In one example, the terms and conditions for a free contact-management mobile app clearly explains that it not only requires access to all of your contacts but also captures and stores your contacts’ telephone numbers, e-mail addresses, physical addresses and more.
Aside from storing and sharing this information with other parties, developers say the app may also collect logins, passwords and information gleaned from your connected social-media sites and scan your e-mail for information about who you are communicating with, how frequently and any information contained in an e-mail signature.
Unfortunately, consumers who didn’t read the fine print downloaded the app without realizing that, by doing so, they were giving consent for open access to information they otherwise would not have revealed.
The prevalence of cybercrime, identity theft and sharing of personal information makes consumers and regulators increasingly uncomfortable. So does the fact that some disclosures lack important information that would help consumers make educated decisions about their transactions.

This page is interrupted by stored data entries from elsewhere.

DFT results

At the r2SCAN+rVV10 level, the tetragonal polymorph of Hf0.5Zr0.5O2 (P42/nmc) with tellurium replacing 12.5% of the host cations (zero pressure, one Hf14Zr14Te4O64 SQS) (remark: the tetragonal cell is distorted, and is tetragonal only on average; the cell is held, and may deform if free) shows a Z*(Te), mean of 5.35 e, a Z*(Hf), mean of 5.31 e, a Z*(Zr), mean of 5.39 e and a Z*(O), mean of -2.68 e. At the r2SCAN+rVV10 level, polar orthorhombic (Pca21) ZrO2 with Te on 12.5% of the cation sites (stress-free, one quasi-random Zr28Te4O64 cell) shows a Z*(Te), mean of 5.53 e, a Z*(Zr), mean of 5.43 e and a Z*(O), mean of -2.72 e. At the r2SCAN+rVV10 level, the tetragonal polymorph of HfO2 (P42/nmc) with tellurium replacing 12.5% of the host cations (zero pressure, one Hf28Te4O64 SQS) (remark: the tetragonal cell is distorted, and is tetragonal only on average) shows a Z*(Te), mean of 5.12 e, a Z*(Hf), mean of 5.25 e and a Z*(O), mean of -2.62 e. According to r2SCAN+rVV10, Pca2₁ HfO2 with 3.12% Te on the cation sites (zero pressure, one Hf31TeO64 SQS) has a Z*(Te), mean of 5.57 e, a Z*(Hf), mean of 5.22 e and a Z*(O), mean of -2.62 e.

formula & symmetry & system & theory & remark & E_surf [J/m²] \\
\hline
ordered PdGe0.5Si0.5 & No. 4 & (100) surface plane, 9.8 Å film & PET-MAD-S 1.6 (machine-learned potential) & - & 0.78 \\
TiPdSi2 & No. 11 & (010) surface plane, 5.3 Å film & PBE & doubtful: it includes the strain energy of another functional's geometry & 1.43 \\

DFT (r2SCAN) run on tetragonal V4RuGa in P4/mmm finished: elastic constant (C11) = 353 GPa, elastic constant (C12) = 110 GPa, elastic constant (C13) = 126 GPa, elastic constant (C33) = 257 GPa, elastic constant (C44) = 127 GPa, elastic constant (C66) = 112 GPa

When trigonal In2GaTeSe2 [P3m1] (+1.6% axial strain in the [11-20] direction) is calculated with PET-OMAD-S+D3(BJ) (machine-learned potential), the V/N is 27.6 Å3/atom.

We ran r²SCAN-L on trigonal Ga2C [P-3m1] and found that its V/N is 13.0 Å3/atom.

When WO3 [Pm-3m] is calculated with SevenNet-l3i5 (machine-learned potential), the V/N is 14.4 Å3/atom. In the lab, WO3 (P21/c) shows a volume of 13.24 Å³/atom (diffraction).

We ran vdW-DF-cx on MgRh5 [R32] and found that its V/N is 13.9 Å3/atom.

We ran r2SCAN on CdHg3ZnSe5 [Imm2] (at 2 GPa) and found that its V/N is 27.0 Å3/atom.

When cubic HfZn7 [Fm-3m] is calculated with r²SCAN+SOC, the V/N is 15.6 Å3/atom.

We ran AM05 on full-Heusler MnCo2Al (+2.4% isotropic strain within the (111) plane) and found that its V/N is 11.5 Å3/atom.

We ran HSE06 on orthorhombic TaNbAs2O10 [Amm2] and found that its V/N is 14.7 Å3/atom.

Calculated properties

According to HISS, Ga2 Mg2 Pt3 (No. 166) has a density of states within about 0.4 eV of the Fermi level of 0.185 states/eV per atom.
At the r2SCAN+SOC level, Y substituting for In in PdIn (Pm-3m) (1 in 16) shows a density of states within about 0.4 eV of the Fermi level of 0.331 states/eV per atom.
According to DFT-PBEsol, a substitutional silver impurity at the platinum site (next to 3 Ca, 4 Pt, 3 Sn and 1 Y) in Ca1 Pt4 Sn2 Y1 (No. 187) (substituted fraction x = 1/16) has a density of states within about 0.4 eV of the Fermi level of 0.472 states/eV per atom.
At the DFT-r2SCAN level, a substitutional bismuth impurity at the scandium site (8-fold site) in Sc5 Si3 (No. 193) (5% Bi doping) shows a density of states within about 0.4 eV of the Fermi level of 0.612 states/eV per atom.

LiMnCl4 [Fdd2, No. 43] was studied in r2SCAN+U+rVV10, where its formation energy equals -1.51 eV per atom.
Li5SrYbBi3 [I4mm, No. 107] was studied in r2SCAN+rVV10, where its density equals 6.45 g/cm³ and its cohesive energy equals 2.79 eV/atom.
NaPbI3 [R3c, No. 161] was studied in hybrid DFT (HSE06), where its theoretical band gap equals 2.92 eV.
Within r2SCAN+U, KV2O4 [Immm, No. 71] is found to have a formation energy of -2.39 eV per atom.
K3NpMo2O10 [P-1, No. 2] was studied in DFT (r2SCAN), where its formation energy equals -2.52 eV per atom.
Within DFT (r2SCAN), RuTaO4 [Cmmm, No. 65] is found to have a density of 8.47 g/cm³, an energy above competing phases of 114 meV/atom, a cohesive energy of 6.41 eV/atom and a states at Fermi level of 0.28 per eV per atom.
Co4Be3As [Cmmm, No. 65] was studied in DFT (r2SCAN), where its net magnetic moment equals 0.00 μB per atom.
Within r2SCAN+rVV10, GdCr2 [C2, No. 5] is found to have a density of 6.97 g/cm³, an energy above competing phases of 253 meV/atom, a cohesive energy of 3.68 eV/atom and a states at Fermi level of 0.91 per eV per atom.
NaV2F6 [C2/m, No. 12] was studied in r2SCAN+rVV10, where its density equals 3.53 g/cm³ and its cohesive energy equals 5.01 eV/atom.
Within r2SCAN+rVV10, K3AlTe3 [P21/c, No. 14] is found to have a theoretical least direct gap of 2.72 eV.
UGeAs [P4/nmm, No. 129] was studied in DFT (r2SCAN), where its volume equals 21.8 Å³ per atom.
Within a learned potential, in random cells that it relaxed and DFT didn't, LaZnSn [P-6m2, No. 187] (pair: Sn Zn) is found to have an ordering energy by a learned potential, in cells that it relaxed and DFT didn't of 95 meV per atom.
Within DFT (r2SCAN), Hf2Ga [I4/mcm, No. 140] is found to have a shear modulus of 71 GPa and a Young's modulus of 179 GPa.
Sr2HgPb [Fm-3m, No. 225] was studied in r2SCAN+rVV10, where its volume equals 32.5 Å³ per atom.
ZnMn4O8 [Cm, No. 8] was studied in r2SCAN+U, where its formation energy equals -1.90 eV per atom.
As measured, TlCl (Pm-3m) has a band gap of 3.2 eV (single crystal, luminescence excitation spectra). Within DD-RSH-CAM with spin-orbit coupling, TlCl [Pm-3m] is found to have a theoretical band gap of 2.73 eV.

Computed values

Task: estimate the DFT (r2SCAN) result for orthorhombic Ag1 Au1 In2 Sn1 (space group Amm2) (remark: doubtful: it includes the strain energy of another functional's geometry).
Answer: enthalpy of mixing ΔH_mix from the Fmm2 end members AuIn₂Sn₂ and AuIn₂Ag₂ 21.72 meV per atom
Formula	Space group	System	Method	Remark	Result
ZrTiN2	P4/mmm	(110) surface, 4.4 Å film	DFT (PBE)	-	D(E) averaged from about 0.2 eV below to about 0.2 eV above E_F 0.574 states/eV per atom
hexagonal close-packed lanthanum	-	(10-10) face, 6.3 Å film	DFT-LDA	-	D(E) averaged from about 0.2 eV below to about 0.2 eV above E_F 2.095 states/eV per atom
Co2CuAl	#15	(001) face, 6.2 Å film	r2SCAN meta-GGA	-	D(E) averaged from about 0.2 eV below to about 0.2 eV above E_F 0.524 states/eV per atom; spin polarisation in the vicinity of the Fermi level -38.33 %; maximum local spin moment 1.818 μ_B
fcc platinum	-	-	DFT (PBE)	-	D(E) averaged from about 0.2 eV below to about 0.2 eV above E_F 1.870 states/eV per atom; Fermi velocity averaged over the Fermi surface 4.132 10⁵ m/s
RhAl3	#221	(111) face, 17.7 Å film	WC	-	D(E) averaged from about 0.2 eV below to about 0.2 eV above E_F 0.278 states/eV per atom
beta-MoB	Cmcm	(001) surface, 7.7 Å film	PW91	-	D(E) averaged from about 0.2 eV below to about 0.2 eV above E_F 0.671 states/eV per atom
rutile ruthenium dioxide	-	-	DFT (PBE)	-	D(E) averaged from about 0.2 eV below to about 0.2 eV above E_F 0.596 states/eV per atom
fcc copper	-	(111) face, 8.3 Å film	DFT (PBE)	-	D(E) averaged from about 0.2 eV below to about 0.2 eV above E_F 0.332 states/eV per atom
CoSBr	#59	-	rev-vdW-DF2	-	D(E) averaged from about 0.2 eV below to about 0.2 eV above E_F 0.275 states/eV per atom
In (indium)	-	(111)-oriented film, about 10 Å thick, with Sr for the outermost In	DFT-LDA	doubtful	D(E) averaged from about 0.2 eV below to about 0.2 eV above E_F 0.810 states/eV per atom
ZrCoH3 (zirconium cobalt hydride)	#63	-	r2SCAN+rVV10	-	D(E) averaged from about 0.2 eV below to about 0.2 eV above E_F 0.306 states/eV per atom; spin polarisation in the vicinity of the Fermi level -51.11 %; maximum local spin moment 1.079 μ_B
PtPdSi2	#11	(010) face, 5.3 Å film	DFT (PBEsol)	-	D(E) averaged from about 0.2 eV below to about 0.2 eV above E_F 0.390 states/eV per atom
NiCu2Al3	-	(10-10) film, about 7 Å thick ({211} on the underlying cubic axes)	DFT (PBEsol)	-	D(E) averaged from about 0.2 eV below to about 0.2 eV above E_F 0.401 states/eV per atom
NbV	-	(010)-oriented film, about 14 Å thick ({110} on the underlying cubic axes)	DFT (PBEsol)	-	D(E) averaged from about 0.2 eV below to about 0.2 eV above E_F 1.448 states/eV per atom
osbornite (titanium nitride)	-	(110) face, 7.4 Å film	DFT (PBEsol)	-	D(E) averaged from about 0.2 eV below to about 0.2 eV above E_F 0.491 states/eV per atom
HfTa2Ge6	#21	(001) face, 13.7 Å film	DFT (PBEsol)	-	D(E) averaged from about 0.2 eV below to about 0.2 eV above E_F 0.557 states/eV per atom
BeFeNiSi	-	(110)-oriented film, about 8 Å thick, with Ga for the outermost Be	DFT (PBE)	-	D(E) averaged from about 0.2 eV below to about 0.2 eV above E_F 0.520 states/eV per atom; spin polarisation in the vicinity of the Fermi level -12.94 %
HfTi2	-	(100)-oriented film, about 7 Å thick ({111} on the underlying cubic axes), with Ta for the outermost Ti	DFT-LDA	-	D(E) averaged from about 0.2 eV below to about 0.2 eV above E_F 1.535 states/eV per atom
GaAlNAs	#156	-	optB88-vdW	-	D(E) averaged from about 0.2 eV below to about 0.2 eV above E_F 0.146 states/eV per atom
Li2RuSb2	#63	(010) face, 14.0 Å film	DFT-LDA	-	D(E) averaged from about 0.2 eV below to about 0.2 eV above E_F 0.411 states/eV per atom
D011 nickel trialuminide	-	(010) face, 3.7 Å film	optB88-vdW	-	D(E) averaged from about 0.2 eV below to about 0.2 eV above E_F 0.851 states/eV per atom
Mo	-	(111) film, about 10 Å thick	DFT (PBEsol)	-	D(E) averaged from about 0.2 eV below to about 0.2 eV above E_F 0.744 states/eV per atom
CuSe (copper(II) selenide)	#129	-	PBE+D3(BJ)	-	D(E) averaged from about 0.2 eV below to about 0.2 eV above E_F 0.680 states/eV per atom
CrB-type YGe	-	(010) face, 16.1 Å film	DFT (PBE)	-	D(E) averaged from about 0.2 eV below to about 0.2 eV above E_F 0.573 states/eV per atom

DFT results

| Compound | Symmetry | System | lab value | Functional | Calculated minimum direct band gap [eV] |
|---|---|---|---|---|---|
| YPaO₄ | I4₁/amd | +4.5% (001) biaxial strain, out-of-plane dimension fixed | - | HSE06 hybrid DFT | 4.150 |
| LiSbF₆ | R3̄ | - | - | HSE06@PBE | 7.507 |
| SrPbTi2O6 | P4/mmm | - | - | HSE03 | 2.537 |
| FeTeSe | Pmn21 | - | - | HSE06 hybrid DFT | 1.492 |
| BN | P-6m2 | +3% biaxial strain in the (0001) plane | BN (hexagonal (layered), P63/mmc): smallest direct gap = 6.42 eV (film, 300 K, photocurrent excitation spectroscopy) | GW (G₀W₀@PBE) | 5.775 |
| Ga₂TeSe | P6₃mc | - | GaTe0.5Se0.5 (alloy, monoclinic, C2/m): band gap = 1.8 eV (nanostructure, photoluminescence) | rSCAN | 0.883 |
| HfZrS₄ | - | isolated sheet, uniaxial Δa/a_0 = +2.4% at fixed transverse dimensions, with a the shortest lattice vector | - | DFT (PBEsol) | 1.137 |
| cubic diamond (C) | - | applied [110]–[001] shear of +3.6% | unstrained C (diamond, Fd-3m): smallest direct gap = 7.4 eV (single crystal, 300 K, type IIa, optical) | PBEsol0 | 7.083 |
| InAlN2 | P3m1 | - | Al0.5In0.5N (alloy, wurtzite, P63mc): optical gap = 2.56 eV (film, sputtered on sapphire, degenerate n-type 10^20-10^21 cm-3, Burstein-Moss shifted) | r2SCAN meta-GGA | 1.259 |
| Ba₃Zr₂TiO₉ | P4/mmm | - | - | DFT (PBEsol) | 2.009 |
| Cd₄HgS₅ | Imm2 | ε_biax = +1% in the (001) plane | - | HSE06+D3(BJ) | 1.721 |
| MgZnSe₂ | Cm | - | - | HSE06@PBE | 2.940 |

Computed values

A V<sub>Pt</sub><sup>0</sup> center in NbRu<sub>2</sub>Pt (P4/mmm) (32-site supercell, all Δμ = 0 relative to the elemental phases) was studied in DFT-HSE06 (remark: doubtful: it includes the strain energy of another functional's geometry), where its E<sub>form</sub> equals 4.64 eV. Within DFT (LDA), a K<sub>Cs</sub> center (14-fold site) in Cs<sub>3</sub>PtH<sub>5</sub> (P4/mbm) (sublattice concentration 1/12) (remark: doubtful: it includes the strain energy of another functional's geometry) is found to have a substitutional energy of 0.31 eV. An In<sub>Pb</sub> center (next to 6 Se) in MgPb<sub>5</sub>S<sub>2</sub>Se<sub>4</sub> (P-1) (sublattice concentration 1/20) was studied in DFT-r2SCAN, where its calculated largest E<sub>g</sub> near the Fermi energy equals 0.618 eV and its calculated energy separation between the highest filled and lowest empty states equals 0.000 eV. A Se<sub>S</sub> center (site 2 of 3) in Ta<sub>2</sub>PdS<sub>6</sub> (C2/m) (sublattice concentration 1/18) was studied in OFR2, where its density of states within about 0.4 eV of the Fermi energy equals 0.118 states/eV per atom. Pd<sub>2</sub>NiTe<sub>4</sub> (C2/m) was studied in DFT-PBEsol (remark: without LO-TO splitting), where its highest-frequency Γ mode without LO–TO splitting equals 187 cm-1. A Lu<sub>Mo</sub> center in γ-molybdenum monocarbide (P-6m2) (sublattice concentration 1/18) was studied in HSE03, where its density of states within about 0.4 eV of the Fermi energy equals 0.276 states/eV per atom. Within DFT-PBEsol, the NiAl<sub>5</sub> (1 1 0) surface (P4/mmm) (9.9 Å thin film) is found to have a surface energy γ of 1.28 J/m^2. the CsCo<sub>3</sub>O<sub>6</sub> (0 1 0) surface (C2/m) (8.4 Å thin film) was studied in DFT-HSE06, where its calculated energy band gap equals 1.87 eV. The (110) surface of Rb2NbF2Br4 (C2/m) (11.9 Å film) was studied in WC, where its surface energy γ equals 0.09 J/m^2. Within DFT-r2SCAN, the CrCo<sub>2</sub> (0 1 0) surface (Cmcm) (6.4 Å thin film) (remark: doubtful) is found to have a total magnetic moment per atom of 0.32 μB/atom. A H<sub>i</sub><sup>0</sup> center in ordered Hf<sub>0.6</sub>Ti<sub>0.4</sub>Se<sub>1.8</sub>Te<sub>0.2</sub> (P3m1) (45-site supercell, all Δμ = 0 relative to the elemental phases) was studied in PET-OMat-S (machine-learned potential) (remark: doubtful: it includes the strain energy of another functional's geometry), where its E<sub>form</sub> equals 0.68 eV. Within DFT-PBEsol, a Pd<sub>Pt</sub><sup>0</sup> center (site 2 of 4) in Pt<sub>9</sub>Pd<sub>2</sub>Au (P4/mmm) (supercell size: 24 atoms) is found to have a density of states within about 0.4 eV of the Fermi energy of 1.478 states/eV per atom.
Ag$_5$Sn intermetallic (Cmmm, #65), (100) surface, 8.4 Å thin film / WC (remark: doubtful) / WF: 4.23 eV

The federal trade commission is monitoring the situation and has sent warning letters to more than 60 companies – including 20 of the 100 largest advertisers – telling them they have failed to make adequate disclosures in print and broadcast ads.
The FTC says the unnamed companies:
• Failed to reveal terms attached to special introductory offers;
• Neglected to tell consumers they would be billed automatically;
• Made false advertising claims; and
• Did not disclose that product demonstrations had been altered.
In its letters, the FTC made clear to the errant advertisers that disclosures should be “clear and conspicuous” and asked them to report back on the measures they will implement to resolve these problems.
The FTC recently settled a case against the social media app Snapchat for deceiving users when it claimed that messages sent through the service would disappear quickly.
The complaint against Snapchat says the company also misled consumers about personal data collection, unauthorized sharing of that information and measures to protect itas customers’ data from misuse.
The regulator has been letting other businesses know that, just because they have not received the warning letter, they should not assume that their disclosure practices are adequate.
The commission is advising businesses to follow “the four P’s” – prominence, presentation, placement and proximity – when disclosing their terms and conditions.
In the meantime, Houston BBB recommends that you read disclosures for all transactions, contracts, trials and website registration and look for information about opting out of information sharing.
You should carefully consider whether a free or paid service is worth the hidden cost of revealing your personal data collection, storage and distribution to other parties.
Jordan Rzad is the senior director responsible for internet marketing at Houston Better Business Bureau.